**About this task:** For this listing, the lines between the one holding "r2SCAN+rVV10 predicts that orthorhombic" and the one holding "3.65 ×10⁵ m/s |", inclusive, must be set down exactly.
##########
DFT results

At the HSE06 on r2SCAN geometries (VASP) level, interstitial Ag atom at a coherent twin interface on the (111) plane of Si in Fd-3m (+1 charge state, referenced to its preferred site in the bulk) (remark: not checked against measurements) shows a site energy (0.0 Å from the fault's middle, beside 6 Si) of -0.241 eV. According to r2SCAN with semicore states, an O atom (bonded to 3 Ga at 1.82 to 1.97 Å) in Ga2O3 in the amorphous phase (quenched sample no. 1, free of defects) (remark: such values missed their lab check; a learned potential made the glass) has a quadrupole coupling C_Q of ¹⁷O of 5.28 MHz.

Simulation summary

r2SCAN+rVV10 predicts that orthorhombic Bi3 O1 Sr6 in Cmc21 has a net magnetic moment μ of 0.00 μB/atom.
r2SCAN+rVV10 predicts that rhombohedral Ba1 Na1 Nb1 O6 Ti1 in R3m has a formation energy from the elements of -3.11 eV/atom.
DFT-HSE06 gives monoclinic Li2 Nb4 O11 in Cc a net magnetic moment μ of 0.00 μB/atom.
DFT-HSE06 predicts that rhombohedral Au1 S2 Sc1 in R-3m has an average volume per atom of 23.0 Å³/atom.
DFT-HSE06 predicts that cubic cesium trichlorostannate (CsSnCl3) in I23 has a computed bandgap of 1.84 eV. In the lab, CsSnCl3 (cubic perovskite, Pm-3m) shows a band gap of 2.83 eV (powder, 300 K, UV-visible diffuse reflectance).
r2SCAN+rVV10 gives orthorhombic In1 K5 S4 in Pbca a bulk modulus B0 of 14 GPa.
r2SCAN+rVV10 gives trigonal H4 Mg3 O1 in P-3m1 a shear modulus μ of 28 GPa and an E-modulus of 67 GPa.
DFT-HSE06 predicts that trigonal Cr1 Hg3 O6 in P3121 has a computed bandgap of 2.32 eV.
DFT results

| crystal | space group | case | functional | remark | result |
|---|---|---|---|---|---|
| Pd5As | C2/m | r2SCAN structure, axes a < b < c | GGA-PBEsol | - | mean Fermi velocity 3.65 ×10⁵ m/s |
| transition state for gas-phase ligand exchange between WF6 and SiH2Cl2 to give WClF5 and SiH2ClF | - | on the singlet surface | ωB97X-D3(BJ) | - | W-F distance (breaking bond) 2.15 Å; W-F Mayer bond order (breaking bond) 0.41; Si-Cl distance (breaking bond) 2.37 Å; Si-Cl Mayer bond order (breaking bond) 0.59; W-Cl distance (forming bond) 2.49 Å; W-Cl Mayer bond order (forming bond) 0.67 |
| the gas-phase dissociation GaMe2(vinyl) → GaMe2 + C2H3 | - | - | ωB97M-V//ωB97X-D3(BJ) | not checked against measurements | bond dissociation energy at 0 K 3.61 eV |
| gas-phase DI process e⁻ + CoCl2(OH2) → 2e⁻ + CoCl2⁺ + H2O | - | - | ωB97M-V//ωB97X-D3(BJ) | not checked against measurements | thermochemical threshold energy at 0 K 11.52 eV |
| N2H4 adsorbed on Ru(0001) precovered with 0.6 cymene per nm² | - | 1.59 nm² cell, cymene: p-cymene | optB88-vdW//rev-vdW-DF2 | the same calculation in rev-vdW-DF2 missed its lab check on clean surfaces; the clean surface's cell may differ in width | change in adsorption energy from the clean surface (positive if weaker) 0.26 eV |
| β-ZrF4(100) | - | reaction Zr(Me2amd)* + F* + H(Me2amd)(g) → Zr(Me2amd)2* + HF(g) (Me2amd = N,N'-dimethylacetamidinate) at a top Zr atom (originally bonded to 6 F), 1.54 nm² cell | r2SCAN+rVV10 | not checked against measurements; a state may be metastable | reaction energy of the ligand's uptake 0.27 eV |
| amorphous InGaZnO4 | - | metal with the most spin at an O vacancy holding one H (charge 0; with one electron trapped on metals) | LAK on r2SCAN geometries | not checked against measurements; a learned potential made the glass; the isotropic part lacks core polarization; such forms are almost never the stable ones; most sites may ionize in a larger cell; some sites aren't minima in HSE06; some sites ionize in HSE06 | isotropic ¹¹⁵In hyperfine coupling (mean over 11 sites where that is In) 5372 MHz; isotropic ¹¹⁵In hyperfine coupling (lowest of 11 sites where that is In) 2123 MHz; isotropic ¹¹⁵In hyperfine coupling (highest of 11 sites where that is In) 8037 MHz; scatter (1σ) of the isotropic ¹¹⁵In hyperfine coupling (over 11 sites where that is In) 1841 MHz |
| intermediate complex in the ligand exchange WF6 + TiCl4 → WClF5 + TiCl3F in the gas phase | - | singlet, both breaking and forming bonds present | PW6B95-D3(BJ)//ωB97X-D3(BJ) | not checked against measurements | enthalpy at 298 K relative to the separated reactants 47.5 kJ/mol |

| compound | symmetry | theory | remark | alloy formation enthalpy from the Pmn21 parent compounds Ge$_{2}$SiC and Sn$_{2}$SiC [meV/atom] |
|---|---|---|---|---|
| Sn$_{7}$GeSi$_{4}$C$_{4}$ | Cm | LAK | doubtful: it includes the strain energy of another functional's geometry | -1.997 |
DFT results

Cs3SnPb2Br9 (P-3m1) was studied in PBEsol (remark: doubtful: the cell and its end members may not have kept one structure), where its energy of mixing from CsPbBr3 and CsSnBr3 in the Pm-3m structure equals 0.782 meV/atom.
Within PBE, a (111) film of PtNi3 (about 8 Å thick) is found to have a lattice constant a of 5.167 Å, a mean distance to the nearest neighbour of 2.543 Å and a height between the outermost atoms of 6.344 Å.
Sn3Si4Ge7 (R3m) was studied in SCAN, where its computed gap between filled and empty levels equals 0.000 eV.
Within PBE, neutral Mg on the Ga site in MgScGaO4 (R3m) (28-atom simulation cell) is found to have a mean outward shift of the defect site's first shell of neighbours of 0.063 Å and a largest shift of a host atom of 0.120 Å.
Within PBEsol, CsCl-type BeNi(110) (9.1 Å thick film) is found to have a surface energy of 2.61 J/m2.
Within PBE+D3(BJ), a 2D sheet of GeS2 (P4_2/nmc) (N = 4 layers) is found to have an electron affinity of 4.51 eV.
B1 MgO(110) (10.5 Å thick film) was studied in r2SCAN (remark: doubtful: it includes the strain energy of another functional's geometry), where its surface energy equals 2.47 J/m2. As measured, MgO (Fm-3m) has a mean surface energy of 1.15 J/m² (surface enthalpy, heat of solution).
Within PBE, substitutional Al on the Cd site in Cd2Sn2AsP3 (C2) (1 out of 8) is found to have a computed gap between filled and empty levels of 0.000 eV and a computed widest gap near the Fermi level of 0.231 eV.
HfNbAlC (P-3m1) was studied in LDA, where its density of states within about 0.4 eV of the Fermi level equals 0.350 states/eV per atom.
Within PBEsol, boron subarsenide (B6As) is found to have a static dielectric constant of 8.2.
A (100) film of TiNiSi2 (about 8 Å thick (on the ordered crystal's own axes)) was studied in rSCAN, where its density of states within about 0.2 eV of the Fermi level equals 0.425 states/eV per atom.
antifluorite K2ReCl6 (Fm-3m) was studied in r2SCAN (remark: not the ground state; doubtful: it includes the strain energy of another functional's geometry), where its formation energy equals -1.55 eV/atom. As measured, it has a formation enthalpy of -1333 kJ/mol.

Simulation summary

With PET-OMAD-S (machine-learned potential), we obtain for Ge₃Si (P-6m2, #187) (ε_[0001] = -1%, uniaxial) (remark: without LO-TO splitting) a top zone-centre optical mode of 450 cm⁻¹. Calculations on GaInP₂ (P-4m2, #115) (at the lattice parameters of InGaAs₂) with PBE (remark: without LO-TO splitting) yield a top zone-centre optical mode of 279 cm⁻¹. Experiment gives unstrained GaInP2 (alloy, F-43m) a highest zone-centre phonon of 372 cm⁻¹ (infrared transmission). With PBEsol, we obtain for L10 FeNi (P4/mmm, #123) (ε_[001] = +1.6%, uniaxial) (remark: without LO-TO splitting) a top zone-centre optical mode of 291 cm⁻¹. Calculations on Hg₂MgSeTe₂ (P3m1, #156) with r2SCAN (remark: without LO-TO splitting) yield a top zone-centre optical mode of 291 cm⁻¹. With Tersoff (force field), we obtain for SiGe (P3m1, #156) (-0.75% equibiaxial strain in (0001)) (remark: without LO-TO splitting) a top zone-centre optical mode of 505 cm⁻¹. Experimentally, Si0.5Ge0.5 (diamond-type random alloy, Fd-3m) has a highest zone-centre phonon of 490 cm⁻¹ (film, 300 K, Raman scattering). Calculations on Cr₂Ta (P6₃/mmc, #194) with PBEsol (remark: without LO-TO splitting) yield a top zone-centre optical mode of 397 cm⁻¹. With PET-OMat-S (machine-learned potential), we obtain for Sn₂MnBa (I4/mmm, #139) (remark: without LO-TO splitting) a top zone-centre optical mode of 208 cm⁻¹. Calculations on hexagonal diamond Si (P63/mmc) (+1% uniaxial strain along [1-100], other dimensions held) with PBEsol (remark: without LO-TO splitting) yield a top zone-centre optical mode of 499 cm⁻¹. Measurements on unstrained Si (4-layer polytype, P63/mmc) find a highest zone-centre phonon of 516 cm⁻¹ (powder, Raman at room temperature). With LDA, we obtain for AlGaInP₃ (P3m1, #156) (remark: without LO-TO splitting) a top zone-centre optical mode of 444 cm⁻¹. Calculations on Zn₅S₂Se₂Te (I-4m2, #119) (ε_[001] = +3%, uniaxial) with PBEsol (remark: without LO-TO splitting) yield a top zone-centre optical mode of 303 cm⁻¹. With vdW-DF2, we obtain for SnCuO₂ (P4mm, #99) (remark: without LO-TO splitting) a top zone-centre optical mode of 455 cm⁻¹. With GFN1-xTB (tight binding), we obtain for Si₂CGe (P3m1, #156) (ε_[0001] = -3.6%, uniaxial) (remark: without LO-TO splitting) a top zone-centre optical mode of 708 cm⁻¹.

At the HSE06 level, interstitial N in monoclinic HfO2 in P21/c (net spin 0 μB at charge +1 and 1 μB at charge 0, in a metastable form at charge +1) shows a ΔQ (+1/0) of 7.14 amu^½ Å and a largest shift in atomic position between the relaxed +1 and 0 charge states of 0.95 Å.

At the HISS level, a substitutional osmium impurity at the gallium site (OsGa) in wurtzite GaN (net spin 0 μB at charge +1 and 1 μB at charge 0) shows a ΔQ (+1/0) of 1.98 amu^½ Å and a largest shift in atomic position between the relaxed +1 and 0 charge states of 0.16 Å.

According to DD-r2SCAN, a substitutional selenium impurity at the oxygen site (SeO) in alpha-quartz SiO₂ in P3₂21, #154 (net spin 2 μB at charge +2 and 1 μB at charge +1, in a metastable form at charge +2) has a ΔQ (+2/+1) of 9.02 amu^½ Å and a largest shift in atomic position between the relaxed +2 and +1 charge states of 1.16 Å.

According to r2SCAN, a pair made of a sodium interstitial and substitutional platinum (Naᵢ–Pt_Si) in c-Si (net spin 1 μB at charge 0 and 0 μB at charge -1) (remark: the spin is unsure) has a ΔQ (0/-1) of 1.69 amu^½ Å and a largest shift in atomic position between the relaxed 0 and -1 charge states of 0.10 Å.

the titanium tantalum carbide TiTaC2 [No. 166] (cell parameters taken from ZrTaC2) was studied in LAK, where its DOS within ~0.2 eV of EF equals 0.321 states/eV per atom and its ⟨vF⟩ equals 6.619 10⁵ m/s.
As measured, unstrained LiF (Fm-3m) has an electronic permittivity of 1.9 (table mostly at 300 K) and a refractive index of 1.394. rock-salt lithium fluoride (uniaxial ε_[001] = +1.6%, ε⊥ = 0) was studied in LDA, where its lowest zone-center optical phonon frequency (negative if imaginary) equals 302.1 cm⁻¹, its mean high-frequency relative permittivity equals 2.114, its n∞ (orientational average) equals 1.454 and its extraordinary minus ordinary refractive index equals 0.003.
Within rev-vdW-DF2, WMo2VO8 [Pmm2] (remark: doubtful) is found to have a DOS within ~0.4 eV of EF of 0.171 states/eV per atom.
the strontium niobium oxide Sr4Nb2O9 [No. 164] was studied in MACE-MPA-0 (machine-learned potential), where its formation energy per atom equals -2.96 eV/atom.
Within GGA-PBEsol, the Al-Ni compound AlNi [No. 166] (cell parameters taken from AlCu) is found to have a DOS within ~0.2 eV of EF of 0.469 states/eV per atom, a ⟨vF⟩ of 5.630 10⁵ m/s and a maximum spin magnetic moment on a single atom of 0.000 μ_B.
Within GW (G₀W₀@PBE), perovskite-type rubidium niobate [No. 38] is found to have a computed band gap Eg of 3.50 eV.
A nanosheet of ordered W0.5Mo0.5S2 (uniaxial strain of +2% in the sheet plane, transverse to the shortest primitive vector) was studied in PET-OMat-S (machine-learned potential), where its lowest zone-center optical phonon frequency (negative if imaginary) equals 139.0 cm⁻¹.
lanthanum sesquioxide [No. 191] was studied in MACE-MPA-0 (machine-learned potential), where its energy per atom referenced to the Ia-3 structure equals 265.2 meV per atom.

First-principles data

At the r2SCAN meta-GGA level, a Ga atom (bonded to 4 O; 2.80 Å from the defect) at interstitial H (charge +1; as a hydroxyl; nearest metals Zn at 2.3 Å, In at 2.5 Å, In at 2.6 Å, Ga at 2.8 Å and Zn at 3.0 Å) in amorphous InGaZnO4 (a-InGaZnO4) (remark: not checked against measurements; a learned potential made the glass; without the cell's charged background, about 0.2 eV higher per unit of positive charge; with the core hole its sign may differ) shows an initial-state Ga 1s binding-energy shift (relative to its element's mean in the defect-free film) of -0.06 eV and an initial-state Ga 1s binding-energy shift (relative to the same atom without the defect) of 0.07 eV.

{"formula": "180° ferroelectric domain wall parallel to (010) in the polar orthorhombic (Pca2_1) phase of HfO2", "case": "Pbca-like wall (tetragonal pattern reversed, polar layers in register), -3% biaxial strain across the polar axis", "xc": "PBEsol", "remark": "not checked against measurements", "change in polarization across the wall, with oxygen crossing the cation plane [μC/cm²]": 132.5}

Simulation summary

Cmc21 Gd3GaO6(110) on Pna21 MgSiN2(010)
functional: r2SCAN+rVV10
work of separation W_sep: 1.90 J/m2
shortest nearest-neighbor distance across the interface: 1.67 angstrom
interface dipole potential step ΔV: -1.22 eV

Nd2O2Se(0001) [P-3m1] deposited on MgMoO4(110) [C2/m]
functional: r2SCAN+rVV10
work of separation W_sep: 0.968 J/m2
shortest nearest-neighbor distance across the interface: 2.02 angstrom
interface dipole potential step ΔV: -0.399 eV

As2Se3(010) [P2_1/c] deposited on WSe2(0001) [P6_3/mmc], coincidence cell 2
functional: r2SCAN+rVV10
work of separation W_sep: 0.287 J/m2
shortest nearest-neighbor distance across the interface: 3.30 angstrom
interface dipole potential step ΔV: 0.0310 eV

WSe2/HfSSe bilayer
functional: HSE06 with r2SCAN's spin-orbit shift
calculated band gap of HfSSe: 1.41 eV
calculated band gap of WSe2: 1.72 eV

Ir(001) on ZnO(11−20) (wurtzite structure)
functional: r2SCAN+rVV10
interface spacing: 1.97 angstrom

IrO2(100) [P4_2/mnm] deposited on Ni3Se2(10-11) [R32]
functional: r2SCAN+rVV10
work of separation W_sep: 1.34 J/m2
shortest nearest-neighbor distance across the interface: 1.86 angstrom
contact potential V_c: 1.65 eV

CaI2(0001) [P-3m1]/MoTe2(0001) [P6_3/mmc] interface
functional: r2SCAN+rVV10 with HSE06 band edges
valence band offset (CaI2 relative to MoTe2): -1.85 eV
conduction band offset (CaI2 relative to MoTe2): 1.22 eV

Heusler Fe2MnSi(110) slab
functional: DFT (r2SCAN)
E_vac − E_F: 4.71 eV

DFT results

With rev-vdW-DF2, we obtain for Ga2 Te5 [C2/c] (remark: doubtful: it includes the strain energy of another functional's geometry) a ΔH_f of -0.20 eV/atom.
Calculations on Bi3 S2 Te2 [C2/m] with DFT-r2SCAN yield a ΔH_f of -0.20 eV/atom.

First-principles data

- trigonal Ga2Al2Ca in P-3m1, no. 164: GGA-PBEsol product of resistivity and electron mean free path along the c direction 21.71 10⁻¹⁶ Ω m²
- rhombohedral Al4PAs3 in R3m, no. 160: DFT-LDA hole effective mass (harmonic mean over directions) 0.269 m₀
HSE06 hybrid DFT predicts that a Pb-on-Mo substitution (14-fold site) in Cr3Mo4 (Cmmm) (1 in 16) has a substitution energy of 1.8 eV.

PET-OMAD-S (machine-learned potential) gives a C-on-As substitution (site 1 of 3) in Sn2AgAs3 (Cc) (1 in 18) a substitution energy of 2.5 eV.

mBEEF gives a Sc-on-Zr substitution in Zr2FeAgF11 (C2/m) (1 in 4) (remark: doubtful: it includes the strain energy of another functional's geometry) a substitution energy of 0.2 eV.

vdW-DF3-opt2 gives a Zn-on-Cd substitution in CdCs2S2 (Ibam) (1 in 6) (remark: doubtful: it includes the strain energy of another functional's geometry) a substitution energy of -0.3 eV.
Simulation summary

crystal; space group; system; theory; generalised configuration coordinate offset ΔQ between the -1 and -2 charge states [amu^½ Å]; largest atomic displacement between the -1 and -2 charge states [Å]
monoclinic HfO2; P21/c; Rh on Hf's site, net spin 0 μB at charge -1 and 1 μB at charge -2; HISS; 2.63; 0.32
Simulation summary

Compound  Case  Functional  Remark  Thermochemical threshold at 0 K [eV]
the gas-phase ion-pair formation e⁻ + HCN → CH⁻ + N⁺ + e⁻  parent molecule: hydrogen cyanide  CCSD(T)//ωB97X-D3(BJ)  not checked against measurements  22.81
the gas-phase dissociative electron attachment e⁻ + TiF → Ti⁻ + F  -  PBE0-D3(BJ)//ωB97X-D3(BJ)  not checked against measurements  5.67
reaction InFI₂(g) + e⁻ → InI₂⁺(g) + F(g) + 2e⁻  -  B2GP-PLYP-D3(BJ)//ωB97X-D3(BJ)  not checked against measurements  11.70
Br atom elimination from SnOBr₂ upon gas-phase electron capture to leave the SnOBr⁻ anion  -  B2GP-PLYP-D3(BJ)//ωB97X-D3(BJ)  not checked against measurements  -1.00
the gas-phase dissociative ionization e⁻ + C6H5F → Ph + F⁺ + 2 e⁻  parent molecule: fluorobenzene  B2GP-PLYP-D3(BJ)//ωB97X-D3(BJ)  this method's mean absolute error is over its lab check's limit  22.78
neutral loss of SH on electron ionization of gaseous Sn(SH)₂ (products: Sn(SH)⁺ + SH + 2 e⁻)  -  r²SCAN-D4//ωB97X-D3(BJ)  not checked against measurements  10.21
gas-phase dissociative electron attachment e⁻ + RuCpCl(CO)2 → RuCl(CO)2 + Cp⁻  -  ωB97M-V//ωB97X-D3(BJ)  not checked against measurements  1.72
the gas-phase dissociative electron attachment e⁻ + FeBr(CO) → Fe(CO) + Br⁻  -  r²SCAN-D4//ωB97X-D3(BJ)  not checked against measurements; a ground state's spin is unsure  0.98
##########
**Response area:**
r2SCAN+rVV10 predicts that orthorhombic Bi3 O1 Sr6 in Cmc21 has a net magnetic moment μ of 0.00 μB/atom.
r2SCAN+rVV10 predicts that rhombohedral Ba1 Na1 Nb1 O6 Ti1 in R3m has a formation energy from the elements of -3.11 eV/atom.
DFT-HSE06 gives monoclinic Li2 Nb4 O11 in Cc a net magnetic moment μ of 0.00 μB/atom.
DFT-HSE06 predicts that rhombohedral Au1 S2 Sc1 in R-3m has an average volume per atom of 23.0 Å³/atom.
DFT-HSE06 predicts that cubic cesium trichlorostannate (CsSnCl3) in I23 has a computed bandgap of 1.84 eV. In the lab, CsSnCl3 (cubic perovskite, Pm-3m) shows a band gap of 2.83 eV (powder, 300 K, UV-visible diffuse reflectance).
r2SCAN+rVV10 gives orthorhombic In1 K5 S4 in Pbca a bulk modulus B0 of 14 GPa.
r2SCAN+rVV10 gives trigonal H4 Mg3 O1 in P-3m1 a shear modulus μ of 28 GPa and an E-modulus of 67 GPa.
DFT-HSE06 predicts that trigonal Cr1 Hg3 O6 in P3121 has a computed bandgap of 2.32 eV.
DFT results

| crystal | space group | case | functional | remark | result |
|---|---|---|---|---|---|
| Pd5As | C2/m | r2SCAN structure, axes a < b < c | GGA-PBEsol | - | mean Fermi velocity 3.65 ×10⁵ m/s |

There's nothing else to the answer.